__Passage to read__:
************

Though the weaving center is able to keep up with demands for pinukpok cloth, the supply shortage of abaca sometimes poses challenges for them in terms of securing enough fiber to turn into cloth, alongside increase in prices for the raw materials.

“We mostly get our raw materials from Daraga and Tabaco. Sometimes, when supplies are low in both, we get abaca fiber from Bonga. But there have also been times when we are unable to get any material, although this is very rare,” Mirafuentes stated.

Currently, the Banquerohan weaving center focuses solely on the creation of pinukpok cloth from abaca fiber. They have also formed partnerships with Bicolano fashion designers as a way of promoting the use of local materials produced in the region.

Etching the name in couture

The use of abaca has been further redefined, making waves in the high fashion industry, especially when Bicolana fashion designer and couturier Jean Alta established this to be the main cloth of her brand, Kutur ni Jean.

Alta said that among the reasons why she loves using pinukpok in her pieces was because it allows her to partake in a cycle that promotes, supports, and empowers the livelihood of women in Banquerohan, where she gets her supply of abaca, along with preserving the culture of the Bicol region. 

“In the past, my reason for why I wanted to use it was very shallow. It was because it’s very elegant, and the texture is remarkable. Until such time that I saw the bigger picture—that purchasing pinukpok directly helps a lot of women,” Alta said.

************

__Instructions to follow__:
Using the article on pinukpok cloth, answer the following:
1. From which two places does the weaving center mostly get its raw materials?
2. With whom has the Banquerohan weaving center formed partnerships?
3. What is the name of Jean Alta's brand?

__Provided material__:
************

Computed values

When the loss of one H atom from adsorbed CH3CH(CH3)CH2CH(CH3)CH3 to the Ru(10-15) surface, leaving CH3CH(CH3)CH2C(CH3)CH3* and H* is calculated with rev-vdW-DF2, the length of the breaking C-H bond in the transition state is 1.43 angstrom, the TS imaginary mode frequency with a frozen slab (absolute value) is 678 cm^-1, the q_Bader(ads) at the TS is -0.02 e and the zero-point energy contribution to the forward activation barrier is -0.17 eV.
Computed values

With PBEsol, we obtain for trigonal S₃Ti₂ (P3̄1c) a lattice constant a of 5.823 angstrom and a lattice constant c of 11.49 angstrom.

Calculations on the (112̄0) surface of hexagonal InNbS₂ (P6̄m2) (thickness t = 8.2 Å) with HSE06 yield a work function of 4.11 eV.

Calculations on NiAgCu2 (I4/mmm) with TM (remark: doubtful: it includes the strain energy of another functional's geometry) yield an E_form of 0.14 eV atom⁻¹.

With LDA, we obtain for rhombohedral PbTe₂Zn (R3m) (remark: doubtful: it includes the strain energy of another functional's geometry) an E_form of -0.15 eV atom⁻¹.

Calculations on Fe substituting for Ti in MgLu2TiO6 (P21/c) (1 in 4) with r2SCAN (remark: doubtful) yield a substitution energy of 6.07 eV.

With r2SCAN, we obtain for an iridium atom occupying a zirconium lattice site (Ir_Zr) in AlB2-type B₂Zr (1-in-8 replacement) a substitution energy of 5.15 eV.

With r²SCAN+rVV10, we obtain for a neutral Mo-on-Te antisite (next to 3 Mo) in WMo3S4Te4 (Pmm2) (24-atom cell, from the pure elements) a defect formation enthalpy ΔHf of 4.43 eV.

Calculations on Ba5Sb3 (P63/mcm) with r2SCAN yield a DOS near EF (about ±0.4 eV) of 0.404 states/eV per atom.

Calculations on a neutral Se interstitial in LaAgSeTe (R-3m) (32-atom cell) with r2SCAN yield a maximum change in position of a host atom of 1.194 angstrom.

Calculations on the (100) surface of beta-MoGe2 (I4/mmm) (9.9 Å film) with HSE06 (remark: doubtful: it includes the strain energy of another functional's geometry) yield a surface energy of 2.34 J/m2.

With vdW-DF3-opt2, we obtain for Ag substituting for Cu in IrCu2Al4 (Cmmm) (25% Ag) a DOS near EF (about ±0.4 eV) of 0.233 states/eV per atom.

Calculations on the (101̄0) surface of hexagonal IrLaSb (P6̄2m) (thickness t = 19.4 Å) with HSE06 yield a work function of 2.68 eV.

With HSE06, we obtain for a magnesium atom occupying a tungsten lattice site (Mg_W) in hexagonal CW (P6̄m2) (doped with 2.78% magnesium) a DOS near EF (about ±0.4 eV) of 0.143 states/eV per atom.

Calculations on monoclinic As₂Ca₄CdMgP₂ (Cm) with PET-MAD-S 1.6 (machine-learned potential) yield an isotropic shear modulus μ (Hill approximation) of 33.32 GPa, a polycrystalline Young's modulus (Hill) of 81.52 GPa, a highest Gamma-point phonon wavenumber of the calculated cell of 352.2 cm^-1, a mixing energy relative to Ca₂MgPAs and Ca₂CdPAs in the Cmc21 structure of -0.337 meV per atom, a νH of 0.223 and a longitudinal sound speed in the polycrystalline material of 5.207 km s⁻¹.

Calculations on monoclinic Sb₂Ti₈Zn (C2/m) with PET-MAD-S 1.6 (machine-learned potential) yield a bulk elastic modulus of 101 GPa.

With PBEsol, we obtain for the (0 1 0) surface of monoclinic BaCaFeN₂ (C2/m) (thickness t = 4.9 Å) (remark: not the ground state) a surface energy of 0.64 J/m2.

r2SCAN+rVV10 predicts that Sn5InSb6 in P3m1, #156 has a V/N of 29.1 Å3/atom.

DFT-r2SCAN gives boron oxide (B2O3) in Imm2, #44 a V/N of 7.4 Å3/atom. In the lab, B2O3 (P3121) shows a volume of 9.05 Å³/atom (diffraction).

First-principles data

Crystal & Space group & System & observed & Method & Remark & CBM depth below vacuum [eV] \\
\hline
zinc-blende aluminium arsenide & - & (110) surface plane, 4.1 Å thick film & AlAs (F-43m): electron affinity 3.56 eV & HSEsol & - & 3.53 \\
CdZn4SSe4 & Imm2, orthorhombic & (100) surface plane, 8.2 Å thick film & - & PBE+D3 & - & 3.85 \\
BaLa2Cl8 & C2/m, monoclinic & (100) surface plane, 8.4 Å thick film & - & PBEsol & - & 3.40 \\
InAl4P5 & R3m, rhombohedral & (11-20) surface plane, 7.8 Å thick film & - & HSE03 & - & 4.13 \\
CdHgTe2 & P3m1, trigonal & (11-20) surface plane, 6.9 Å thick film & - & rSCAN & - & 3.88 \\
In4TeSeS2 & Cm, monoclinic & nanosheet, 2 ML & - & HSE06@PBE & doubtful & 4.11 \\
lonsdaleite (carbon) & P6_3/mmc, hexagonal & (10-11) surface plane, d_slab = 8.7 Å, hydrogen termination & - & HSE06@PBE & - & 0.70 \\
MgCdZnO3 & P3m1 & (11-20) surface, 5.0 Å film & - & PBEsol & - & 4.10 \\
Calculated properties

With rev-vdW-DF2, we obtain for cubic Rh2CuGe (space group Fm-3m) a formation energy per atom of -0.23 eV atom⁻¹. With DFT (LDA), we obtain for tetragonal In2PBi (space group I-42d) a formation energy per atom of -0.08 eV atom⁻¹. With DFT-HSE06, we obtain for AgGaSe2O8 (space group C2/m) a formation energy per atom of -0.85 eV atom⁻¹. Calculations on rhombohedral Li4BaP2 (space group R-3m) with vdW-DF-cx (remark: doubtful: it includes the strain energy of another functional's geometry) yield a formation energy per atom of -0.84 eV atom⁻¹. Calculations on Ta6AlGa (space group Pm-3) with BEEF-vdW yield a formation energy per atom of -0.09 eV atom⁻¹. With PET-OMAD-S (machine-learned potential), we obtain for rhombohedral ordered Ga0.75Al1.25AsBi (space group R3m) a formation energy per atom of -0.07 eV atom⁻¹. Calculations on orthorhombic KNa2AuSe2 (space group Pnnm) with WC (remark: doubtful: it relaxed to a cell whose proportions differ from the given one's by over 8%) yield a formation energy per atom of -0.85 eV atom⁻¹. With WC, we obtain for Zr2MoAu (space group Fm-3m) (remark: doubtful: it includes the strain energy of another functional's geometry) a formation energy per atom of -0.27 eV atom⁻¹. With DFT-r2SCAN, we obtain for tetragonal Cu2ZnPbTe4 (space group I-42m) a formation energy per atom of -0.24 eV atom⁻¹. Calculations on orthorhombic ordered In0.5Ga0.5AsO4 (space group Immm) with DFT-PBEsol yield a formation energy per atom of -1.41 eV atom⁻¹. With WC, we obtain for Ba2LaNbO6 (space group I4/m) (remark: doubtful: it includes the strain energy of another functional's geometry) a formation energy per atom of -3.07 eV atom⁻¹. With DFT-r2SCAN, we obtain for CdHfN2 (space group I-42d) a formation energy per atom of -0.93 eV atom⁻¹. Calculations on rhombohedral WCu4 (space group R-3m) with DFT-PBEsol yield a formation energy per atom of 0.21 eV atom⁻¹. Calculations on CsRbIn2O4 (space group I-4) with DFT-r2SCAN yield a formation energy per atom of -1.68 eV atom⁻¹. With DFT-PBEsol, we obtain for Y2RuTe (space group R-3m) a formation energy per atom of -0.61 eV atom⁻¹. Calculations on Li2AgAuHfS4 (space group I222) with DFT (LDA) yield a formation energy per atom of -1.01 eV atom⁻¹. With DFT-PBEsol, we obtain for monoclinic SrNb2S6 (space group C2/m) a formation energy per atom of -1.09 eV atom⁻¹. With DFT-HSE06, we obtain for tetragonal ZrRhCuSi2 (space group I-4m2) (remark: doubtful: it includes the strain energy of another functional's geometry) a formation energy per atom of -0.86 eV atom⁻¹. With rev-vdW-DF2, we obtain for Al2Si2O7 (space group C2/m) a formation energy per atom of -3.03 eV atom⁻¹. In the lab, Al2Si2O7 (phase not stated) shows a formation enthalpy of -767.5 kcal/mol, or -3.026 eV/atom (298 K). Calculations on SnPtS2Te2 (space group P3m1) with rVV10 (remark: doubtful: it relaxed to a cell whose proportions differ from the given one's by over 8%) yield a formation energy per atom of -0.39 eV atom⁻¹. Calculations on trigonal ZnIr2Sn2 (space group P-3m1) with vdW-DF-cx yield a formation energy per atom of -0.22 eV atom⁻¹. Calculations on LiAlS2 (space group I-42d) with PET-OMat-S+D3(BJ) (machine-learned potential) yield a formation energy per atom of -1.39 eV atom⁻¹. Calculations on tetragonal Zr2Ti2PbP (space group I4mm) with MACE-MPA-0 (machine-learned potential) yield a formation energy per atom of -0.63 eV atom⁻¹. With optB88-vdW, we obtain for hexagonal Pd3B (space group P6322) (remark: doubtful: it includes the strain energy of another functional's geometry) a formation energy per atom of -0.21 eV atom⁻¹.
DFT results

When ordered Ga0.25Al0.75P (P-43m, No. 215) is calculated with DFT-r2SCAN, the electronic permittivity by r2SCAN is 7.83.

Computed values

formula, symmetry, system, functional, remark, result
zinc-blende Ge0.5Si0.5, -, point defect Sr_Ge, r2SCAN with HSE06 band edges, further charges may be stable, emission width at 300 K (hole capture at charge -1) 0.22 eV
ordered Ga0.8Al0.2Sb, R3m, "point defect V_Al, at the defect's most favorable μ limit", r2SCAN+rVV10 with HSE06 band edges, -, formation energy with Fermi level in mid gap 1.81 eV
Ta2Sb2S7, Imm2, "F on S's site, site 4d at 0 0.31 0.18, in the growth that favours it most", r2SCAN+rVV10 with HSE06 band edges, -, formation energy with Fermi level at valence band top (charge +1) 0.98 eV; formation energy with Fermi level at valence band top (charge -1) 0.94 eV
α-NaFeO2-type SrHfN2, R-3m, "point defect N_i, at the defect's most favorable μ limit", r2SCAN with HSE06 band edges, further charges may be stable, formation energy with Fermi level in mid gap 3.48 eV
Sc2MgTi, P4/mmm, "(100) surface, ending in Mg (out of MgTi) over 2 Sc and, on the other side, ending in Ti (out of MgTi) over 2 Sc", r2SCAN meta-GGA, -, mean surface energy 1.45 J/m²; mean tensile surface stress averaged over directions 1.1 N/m
monoclinic ZrO2, P21/c, (Cl_O–Ca_Zr) defect complex, HSE06 hybrid DFT, shallow levels aren't counted, lowest stable charge -2 e
Cd0.886Zn0.114Se, P63mc, configurationally random alloy, HSE06 hybrid DFT, -, calculated band gap 1.65 eV
Nb1.875Bi0.125O5, C2/c, configurationally random alloy, HSE06 hybrid DFT, -, calculated band gap with spin-orbit coupling 3.32 eV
| Formula | Symmetry | Theory | Remark | Result |
|---|---|---|---|---|
| monoclinic Sr5LaV2O7N3(102) surface | P21, No. 4 | r2SCAN | on (102), next to La, N and Sr | ΔE‡_diss(H2*, r²SCAN) 0.08 eV; EFS(H2 dissociation, adjacent fragments, r²SCAN) -0.94 eV; TS energy for H2 bond scission calculated with the r2SCAN meta-GGA -0.07 eV |
| orthorhombic Rh2SnTe(001) surface | Pmn21, No. 31 | r2SCAN | on the Te side of (001), next to Rh | ΔE‡_diss(H2*, r²SCAN) 0.07 eV; TS energy for H2 bond scission calculated with the r2SCAN meta-GGA -0.39 eV; EFS(H2 dissociation, adjacent fragments, r²SCAN) -0.44 eV |
| orthorhombic Ba3O2Te(010) surface | Cmcm, No. 63 | r2SCAN | on (010), next to Ba and O | ΔE‡_diss(H2*, r²SCAN) 0.28 eV; r2SCAN activation energy for H2 dissociation from the gas phase 0.19 eV; TS energy for H2 bond scission calculated with the r2SCAN meta-GGA 0.19 eV |
| monoclinic La4Ga2O9(11-1) surface | P21/c, No. 14 | r2SCAN | on (11−1), nearest to O | ΔE‡_diss(H2*, r²SCAN) 0.13 eV; TS energy for H2 bond scission calculated with the r2SCAN meta-GGA -0.05 eV |
| double perovskite Sr2YTaO6(010) surface | - | r2SCAN | on (010), next to O, Sr and Y | ΔE‡_diss(H2*, r²SCAN) 0.03 eV; TS energy for H2 bond scission calculated with the r2SCAN meta-GGA -0.15 eV; EFS(H2 dissociation, adjacent fragments, r²SCAN) -0.74 eV |
| monoclinic Zr5Pd5Cu2Au8(010) surface | P2/c, No. 13 | r2SCAN | on (010), nearest to Cu and Zr | ΔE‡_diss(H2*, r²SCAN) 0.31 eV; TS energy for H2 bond scission calculated with the r2SCAN meta-GGA -0.05 eV |
| orthorhombic MgNiAs(210) surface | Pnma, No. 62 | r2SCAN | on (210), next to Ni | ΔE‡_diss(H2*, r²SCAN) 0.04 eV; TS energy for H2 bond scission calculated with the r2SCAN meta-GGA -0.10 eV; EFS(H2 dissociation, adjacent fragments, r²SCAN) -0.26 eV |
| orthorhombic KW3Te3(001) surface | Pnma, No. 62 | r2SCAN | on (001), next to W | ΔE‡_diss(H2*, r²SCAN) 2.21 eV; r2SCAN activation energy for H2 dissociation from the gas phase 2.13 eV; EFS(H2 dissociation, adjacent fragments, r²SCAN) 2.12 eV; TS energy for H2 bond scission calculated with the r2SCAN meta-GGA 2.13 eV |
| orthorhombic NiCu4Zn(113) surface | Pmma, No. 51 | r2SCAN | on (113), nearest to Ni | ΔE‡_diss(H2*, r²SCAN) 0.03 eV; EFS(H2 dissociation, adjacent fragments, r²SCAN) -1.26 eV; TS energy for H2 bond scission calculated with the r2SCAN meta-GGA -0.42 eV |
| monoclinic Na3Sr2TaO6(131) surface | C2/m, No. 12 | r2SCAN | on (131), nearest to O | ΔE‡_diss(H2*, r²SCAN) 0.02 eV; TS energy for H2 bond scission calculated with the r2SCAN meta-GGA -0.08 eV |
| rhombohedral Ba7Ta6O21(0001) surface | R-3m, No. 166 | r2SCAN | on the first side of (0001), next to Ba, O and Ta | ΔE‡_diss(H2*, r²SCAN) 2.13 eV; r2SCAN activation energy for H2 dissociation from the gas phase 2.02 eV; TS energy for H2 bond scission calculated with the r2SCAN meta-GGA 2.02 eV |
| tetragonal Ra3Pb2O3(001) surface | P4/nmm, No. 129 | r2SCAN | on the first side of (001), nearest to O and Ra | ΔE‡_diss(H2*, r²SCAN) 0.08 eV; TS energy for H2 bond scission calculated with the r2SCAN meta-GGA -0.02 eV |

************

__Output for this task__:
1. Daraga and Tabaco.
2. Bicolano fashion designers.
3. Kutur ni Jean.